▸ **Excerpted text**
■ ■ ■

What is the C3 IDS?
C3 AI Integrated Development Studio (IDS) is a low-code/no-code environment for developing, deploying, and operating enterprise AI applications. C3 AI IDS provides data ingestion, data modeling, machine learning feature engineering and model lifecycle management, and a metadata-driven UI development tool. C3 AI IDS allows developers and data scientists to focus on solving business problems by providing an integrated environment that abstracts routine and complex application development tasks.
This is a specific task oriented demo/example for Data Integration on C3 IDS. If you are looking for more detailed guidebook, please visit C3 IDS Documentation.
How to integrate Kaggle Diamond CSV Dataset into the C3 AI Suite using C3 IDS (Step by Step)?
Step 0: Getting an account and space from DTI DevOps Team
Step 1: Creating an Application on IDS
(If you already have an application on IDS, you can skip this step)
First, go to the IDS Develop section and click "My Apps and Packages".
Second, on the right top, click "Create Application".
Third, enter your name, and description, then hit "Save" Button, it will take a while to create the application.
Then, you will be able to see our application showing under the screenshot:
Finally, click on the "feature/yifang" branch, you will be going to next Step.
Step 2: Create a New C3 Type for Dataset
In this step, you are going to create a new C3 Type for your dataset. For more details on C3 Type, feel free to check out the C3 Type training page.
In order to import a new Dataset in, C3 IDS suggested two major methods of importing a new Data Source: Importing using Databases or importing using CSV data files.
Step 2.1: Create an Empty C3 Type "diamond"
First, we need to go to the "Home" → "Data Management" tab:
Then, we need to create a new C3 Type for our data in the "Data Model" section.

■ ■ ■

▸ **What is required**
List every step heading in the C3 IDS walkthrough above, each with its step number.

▸ **Data for review**
■ ■ ■

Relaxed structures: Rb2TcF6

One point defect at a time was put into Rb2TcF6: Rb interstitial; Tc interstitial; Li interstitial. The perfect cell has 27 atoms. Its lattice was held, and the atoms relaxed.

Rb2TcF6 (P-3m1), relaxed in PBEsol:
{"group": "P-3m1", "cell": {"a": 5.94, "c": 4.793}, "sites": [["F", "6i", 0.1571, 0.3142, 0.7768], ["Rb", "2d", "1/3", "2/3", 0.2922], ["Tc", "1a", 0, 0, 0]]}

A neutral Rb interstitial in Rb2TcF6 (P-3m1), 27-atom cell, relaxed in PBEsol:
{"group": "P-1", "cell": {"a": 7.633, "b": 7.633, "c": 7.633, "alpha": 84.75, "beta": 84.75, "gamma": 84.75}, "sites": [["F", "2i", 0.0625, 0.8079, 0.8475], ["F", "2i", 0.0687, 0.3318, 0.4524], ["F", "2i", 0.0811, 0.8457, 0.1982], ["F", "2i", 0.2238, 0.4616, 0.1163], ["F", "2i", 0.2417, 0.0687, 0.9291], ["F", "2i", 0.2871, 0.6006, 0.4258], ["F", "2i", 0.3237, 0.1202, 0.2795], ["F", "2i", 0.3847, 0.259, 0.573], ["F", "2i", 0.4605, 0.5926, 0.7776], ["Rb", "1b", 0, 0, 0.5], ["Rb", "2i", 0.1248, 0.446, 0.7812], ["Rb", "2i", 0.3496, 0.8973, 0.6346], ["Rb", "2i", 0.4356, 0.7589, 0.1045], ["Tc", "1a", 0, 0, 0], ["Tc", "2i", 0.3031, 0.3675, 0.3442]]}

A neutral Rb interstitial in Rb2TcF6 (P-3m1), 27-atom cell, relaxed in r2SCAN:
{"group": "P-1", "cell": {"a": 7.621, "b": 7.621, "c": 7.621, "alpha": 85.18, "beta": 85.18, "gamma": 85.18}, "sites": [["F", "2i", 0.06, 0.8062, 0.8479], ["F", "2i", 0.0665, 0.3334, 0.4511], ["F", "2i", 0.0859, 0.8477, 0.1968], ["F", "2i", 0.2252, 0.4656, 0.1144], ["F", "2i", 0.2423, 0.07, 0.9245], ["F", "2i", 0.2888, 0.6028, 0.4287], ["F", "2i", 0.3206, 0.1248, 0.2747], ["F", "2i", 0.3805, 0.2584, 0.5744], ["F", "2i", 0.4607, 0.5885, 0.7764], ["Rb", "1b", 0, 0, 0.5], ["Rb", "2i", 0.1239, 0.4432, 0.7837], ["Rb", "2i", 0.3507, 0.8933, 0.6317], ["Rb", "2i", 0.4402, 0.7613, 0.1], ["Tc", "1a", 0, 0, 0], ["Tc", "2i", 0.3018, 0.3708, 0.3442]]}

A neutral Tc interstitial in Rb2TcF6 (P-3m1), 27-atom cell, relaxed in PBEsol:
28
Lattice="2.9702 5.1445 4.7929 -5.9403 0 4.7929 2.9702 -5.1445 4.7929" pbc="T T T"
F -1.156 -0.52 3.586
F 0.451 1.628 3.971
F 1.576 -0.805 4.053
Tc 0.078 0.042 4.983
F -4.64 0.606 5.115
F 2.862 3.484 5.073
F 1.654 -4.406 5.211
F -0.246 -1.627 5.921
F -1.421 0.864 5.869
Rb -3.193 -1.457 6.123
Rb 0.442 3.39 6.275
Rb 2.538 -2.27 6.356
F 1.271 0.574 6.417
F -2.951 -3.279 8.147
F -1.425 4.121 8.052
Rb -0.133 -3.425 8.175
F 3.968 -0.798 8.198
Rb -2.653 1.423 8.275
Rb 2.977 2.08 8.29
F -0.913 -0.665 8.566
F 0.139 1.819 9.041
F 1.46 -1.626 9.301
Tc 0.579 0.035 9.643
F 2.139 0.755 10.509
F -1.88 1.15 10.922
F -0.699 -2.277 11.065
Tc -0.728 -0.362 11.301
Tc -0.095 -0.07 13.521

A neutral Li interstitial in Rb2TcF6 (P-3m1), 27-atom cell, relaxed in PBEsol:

■ ■ ■

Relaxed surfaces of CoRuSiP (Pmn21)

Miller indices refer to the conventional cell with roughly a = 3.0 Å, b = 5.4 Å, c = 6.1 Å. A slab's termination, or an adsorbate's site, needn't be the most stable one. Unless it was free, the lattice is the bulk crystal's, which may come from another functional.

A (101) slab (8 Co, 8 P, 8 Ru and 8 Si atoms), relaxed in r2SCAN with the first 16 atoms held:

■ ■ ■

▸ **Solution**
- Step 0: Getting an account and space from DTI DevOps Team
- Step 1: Creating an Application on IDS
- Step 2: Create a New C3 Type for Dataset
- Step 2.1: Create an Empty C3 Type "diamond"